In contrast to this, FIG. 3B illustrates the white display state,
where the voltage effective-value applied to the liquid crystal is
large and thus the panel-inputted common voltage 901 and the drain
voltage 903 are alternated in phases inverted to each other.
Accordingly, the inside-panel common voltage 902 is subjected to
the influences of the load by a capacitance or a resistance inside
the liquid crystal panel 106. Furthermore, the convergency thereof
is worsened from the influence of the fact that the drain voltage
903 is charged into the pixel electrode 118, the liquid crystal
119, and the additional capacitor 120.
A phenomenon that a variation in the display luminance caused by
this decrease in the effective voltage becomes visibly conspicuous
as the picture-quality degradation is of the case where, as
illustrated in FIG. 5, a white rectangle is displayed against an
intermediate-tone background.
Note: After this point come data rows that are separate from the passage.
| crystal | symmetry | theory | m_h* [m0] |
|---|---|---|---|
| RbCs2ScV2O8 | #164 | ML-r²SCAN | 3.6 |
| magnesium vanadium molybdenum oxide MgV2MoO8 | #12 | ML-r²SCAN+U | 5.3 |
| CsAgGeF6 | #149 | ML-r²SCAN | 47 |
| Y2NbO5 | C2/m | ML-r²SCAN | 4.0 |
| CuTiSi2O6 | C2/c | ML-r²SCAN+U | 19.3 |
| alluaudite-like NaCo3(HPO4)2(PO4) | - | ML-r²SCAN+U | 12.1 |
| Na2CaZn(PO4)2 | #147 | ML-r²SCAN | 5.3 |
| MgGa3SiO6(BO3) | #62 | ML-r²SCAN | 8.1 |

In the case of this display state,
between regions (lines) of the intermediate-luminance background
alone and a region (lines) where the rectangle on the white display
is displayed, the amplitude value of the drain voltage in the
drain-line group displaying the white rectangle becomes
outstandingly different. Accordingly, the final attainment
potential of the inside-panel common voltage is varied in the
respective display regions. As a result, between the regions
(lines) of the intermediate-luminance background alone and
intermediate-luminance background regions existing on the right and
the left to the region where the rectangle on the white display is
displayed, the effective voltage of the inside-panel common voltage
applied to the liquid crystal in the pixel units becomes different,
in spite of the fact that the intermediate-tone drain voltage level
outputted from the drain driver circuit is one and the same level
therebetween in comparison with the lines of the
intermediate-luminance background alone. Consequently, the display
exhibiting the different luminances appears therebetween. This is
the picture-quality degradation referred to as the transverse
smear.
In the present embodiment, however, the panel-inputted common
voltage 901 is generated by feedbacking the inside-panel common
voltage 902 to the amplifying circuit 801 and the current
amplifying circuit 802. This condition allows the overshoot state
to be held until the inside-panel common voltage 902 attains to the
common voltage level generated by the calculating circuit 309,
thereby making it possible to improve the convergency of the
inside-panel common voltage 902.
FIG. 4 illustrates an example of the implemented state of the
liquid crystal display device in the present invention illustrated
in FIG. 1. Referring to FIG. 4, the further detailed explanation
will be given below concerning the portion in the present invention
where the common voltage inside the liquid crystal panel is
fedback.
In FIG. 4, the reference numerals denote the following components:
1301 an interface board, 1302 an interface circuit (corresponding
to the one 102 illustrated in FIG. 1), 1303 an alternating signal
(corresponding to the one 109 illustrated in FIG. 1), 1304 a
power-supply circuit (corresponding to the one 105 illustrated in
FIG. 1), 1305 a common voltage line (corresponding to the one 112
illustrated in FIG. 1), 1306 a common voltage line (corresponding
to the one 113 illustrated in FIG. 1), 1307 a connector, 1308 a
cable, 1309 an inner-common voltage line of a signal line
transferred by the cable 1308, 1310 a connector, 1311 a connector,
1312 a cable, 1313 an inner-common voltage line of a signal line
transferred by the cable 1312, 1314 a common voltage line connected
to the common voltage line 1305, 1315 a connector, 1316 a drain
board for implementing drain driver LSIs, 1317 a common voltage
line on the drain board 1316, 1318 packages for implementing the
drain driver LSIs, 1319 main bodies of the drain driver LSIs, 1320
a gate board for implementing gate driver LSIs, 1321 a common
voltage line on the gate board 1320, 1323 packages for implementing
the gate driver LSIs, 1324 main bodies of the gate driver LSIs,
1325 a liquid crystal panel, 1326 a common bus line on the liquid
crystal panel 1325, 1327 a common bus line on the liquid crystal
panel 1325, 1328 common voltage lines wired on the liquid crystal
panel on each line basis in the transverse direction.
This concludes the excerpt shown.